No Uvula Massage Today Please

There are many times when raising children that you and your spouse may differ in opinions as to what, how and when.  This is just the way the world works.  However, I never thought for a minute that brushing one's teeth would be a bone of contention when it came to child rearing, oh how wrong I was....

Yesterday I went to brush my teeth along side of Emersyn.  We have purchased her a tube of Dora the Explorer Toothpaste so that she is able to get use to flavor, spitting and a sudsy lather in her mouth.  So a few days ago I started putting a little dab of paste onto her toothbrush and each and every time, she eats it.  No harm, hopefully, but this is the way to train a child to brush their teeth with toothpaste.  But I digress...

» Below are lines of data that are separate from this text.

Learned estimates of DFT results for possibly hypothetical materials:

ML-r2SCAN with hybrid band edges gives a-Hf$_{0.9}$Lu$_{0.1}$O$_{1.19}$N$_{0.51}$/ML WSe$_{2}$ (remark: a learned potential made the glass; this method failed a lab check) a conduction-edge offset (insulator relative to the semiconductor) of 1.4 eV.
ML-r2SCAN+rVV10 predicts that Ag$_{3}$Sn$_{2}$Ge$_{3}$P$_{6}$ in I-43m, no. 217 (T = 300 K) has a κ$_{L}$ (isotopically pure) of 1.1 W/(m·K).
ML-r2SCAN+rVV10 gives Fm-3m AgBr(100) on P63mc CdS(10-10) (remark: this method failed a lab check) a work per unit area to separate the interface into two free surfaces of 0.6 J/m^2.
ML-r2SCAN+rVV10 predicts that amorphous lanthanum zirconium aluminum oxynitride (La$_{0.51}$Zr$_{0.3}$Al$_{0.19}$O$_{0.45}$N$_{0.8}$) (remark: a learned potential made the glass) has a tensile modulus of 96 GPa.
ML-DFT-r2SCAN gives YAgGa$_{6}$ in P4/mmm, no. 123 a predicted electronic band gap of 0.0 eV.
ML-DFT-HSE06 gives NiN in P4/nmm, no. 129 a predicted electronic band gap of 0.0 eV.
ML-DFT-r2SCAN predicts that Hf$_{15}$SiO$_{32}$ in Im-3m, no. 229 has an average lattice thermal conductivity κ$_{L}$ at 300 K without isotope scattering (Boltzmann transport equation, r2SCAN) of 5 W/(m·K).
ML-DFT-r2SCAN predicts that Al4Sn in Imma has a predicted electronic band gap of 0.0 eV.
ML-HSEsol predicts that HgZnP$_{4}$ in C2, no. 5 has a static ε$_{r}$ of 13.
ML-r2SCAN+rVV10 predicts that bilayer BiAsO3 (remark: this method failed a lab check) has an energy per unit area required to separate the layers of 0.37 J/m^2.
ML-DFT-r2SCAN predicts that Ti$_{2}$NbV$_{2}$B$_{6}$ in Cmmm, no. 65 has a bulk modulus B of 261 GPa.
ML-DFT-HSE06 predicts that Ba$_{5}$Bi$_{2}$OTe in P4/mmm, no. 123 has a predicted electronic band gap of 0.9 eV.
ML-r2SCAN with hybrid band edges gives a-Tb$_{0.9}$Zr$_{0.1}$O$_{1.55}$/InSb (remark: a learned potential made the glass; this method failed a lab check; 4f levels left out) a conduction-edge offset (insulator relative to the semiconductor) of 2.9 eV.
ML-DFT-r2SCAN gives the crystalline TaZrN$_{2}$/a-Al$_{2}$O$_{3}$ interface (remark: a learned potential made the glass) an unrelaxed work of separation of 1.1 J/m^2.
ML-DFT-r2SCAN predicts that the crystalline IrMo/a-HfO$_{2}$ interface (remark: a learned potential made the glass) has an unrelaxed work of separation of 2.8 J/m^2.
ML-DFT-r2SCAN gives the Au$_{3}$Ta/a-SiO$_{2}$ interface (remark: a learned potential made the glass; this method failed a lab check) an effective work function of 4.5 eV.
ML-DFT-r2SCAN gives Zr$_{5}$Si$_{3}$ deposited on 4H-SiC (000-1) an areal energy density of the interface of 1.8 J/m^2.
ML-DFT-r2SCAN predicts that EuZnAsBr in P4/nmm, no. 129 (remark: without LO-TO splitting) has a highest-frequency Γ mode without LO–TO splitting of 210 cm⁻¹.
ML-r2SCAN with HSE06 band edges gives Si incorporated on the B sublattice in Ga$_{3}$BN$_{4}$ in Pm, no. 6 (growth conditions giving the lowest defect formation energy) (remark: further charges may be stable) a midgap formation energy of -0.6 eV.
ML-r2SCAN+rVV10 predicts that amorphous Al49Ca25Ni14Si12 oxide (remark: a learned potential made the glass) has a tensile modulus of 97 GPa.
ML-DFT-HSE06 predicts that C incorporated on the Sb sublattice in AlSb in P6$_{3}$mc, no. 186 (remark: further charges may be stable) has a (0/1-) charge transition level above the VBM of 0.1 eV.
ML-r2SCAN+rVV10 with HSE06 band edges predicts that P63/mcm Hf5Ge3(10-10) on R-3m Ba2NF(10-14) (remark: this method failed a lab check) has an n-type barrier height of 0.0 eV.
ML-DFT-r2SCAN predicts that the (10-14) face of ThTiC$_{2}$ in R-3m, no. 166 has a CO adsorption energy (r2SCAN) of -1.9 eV.
ML-HSE06 + spin-orbit coupling gives Zn0.1875Cd0.0625Mg0.75Te/In0.875Al0.125Sb on InSb(110) (remark: this method failed a lab check) a VBM of the first layer relative to the second layer of -1.2 eV.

So yesterday as I was getting the toothpaste onto my brush, I hear Emersyn ask for the Dora Sauce.  HUH? Dora Sauce?  What the hell is Dora Sauce?  So as she is standing there looking at me, holding her toothbrush out, I realize that she is referring to her Dora toothpaste!  Dora Sauce?!..I about died laughing..who would have ever thought that anyone would refer to toothpaste as Sauce..but Emersyn did.  Dora Sauce...



So here is where Jim tramples onto my tooth brushing world and where he needs to exit stage left!  So as Emersyn and I began to brush our teeth, I go through my daily ritual of telling her "now do the side teeth, now brush the top, now stick out your tongue and brush your tongue like this...." So there is Emersyn brushing away and then she sticks out her tongue...and cough cough cough, gag, gag, gag, cough, gag.... What the hell?  cough cough gag gag...as she brushes her tongue...holy shit balls, this is what JIM does!  I'm going to kill him!!

First of all, one never needs to brush their tonsils...EVER! And second of all why must all men gag when brushing their tongues? What is that exactly? We get it, it makes you ill to have something in the back of your throat and yadda yadda, we get it you are hetero...but really, you don't need to massage your uvula with your toothbrush.  Just get in their and scrub er down and be done with it already.  We don't need the I-am-not-gay announcement every morning over a tube of Aquafresh...got it?? 

Sooooo now my little Emersyn 2 year old is gaging and coughing when brushing her tongue. AND SHE ISN'T EVEN BRUSHING THE BACK OF HER THROAT!! SHE IS JUST BRUSHING THE SMALL LITTLE PART OF HER TONGUE IN THE FRONT!!! AHHH! She just wants to do what her dad does!?!? Kill me!!

So this morning as Jim and Emersyn proceeded to preform their rendition of Lady Gag Gag's "I was born this way" with Emersyn's Dora toothbrush and Jim's Aquafresh soft bristle number I RAN to the bathroom and yelled..."STOP!!! YOU ARE NOT IN CHARGE OF TEACHING HER HOW TO BRUSH HER TEETH!!! NOOOO!"  I mean come on, I am not going to have her gagging every morning cause dad does!

I have my principles and this is NOT happening.  He can teach her to wrestle, he can teach her to do expressive dance in the family room, but he is NOT teaching her to brush her teeth.  A mom has to put her foot down sometime...and the bathroom is where I draw that line! NO GAGGING BABIES!! ahh!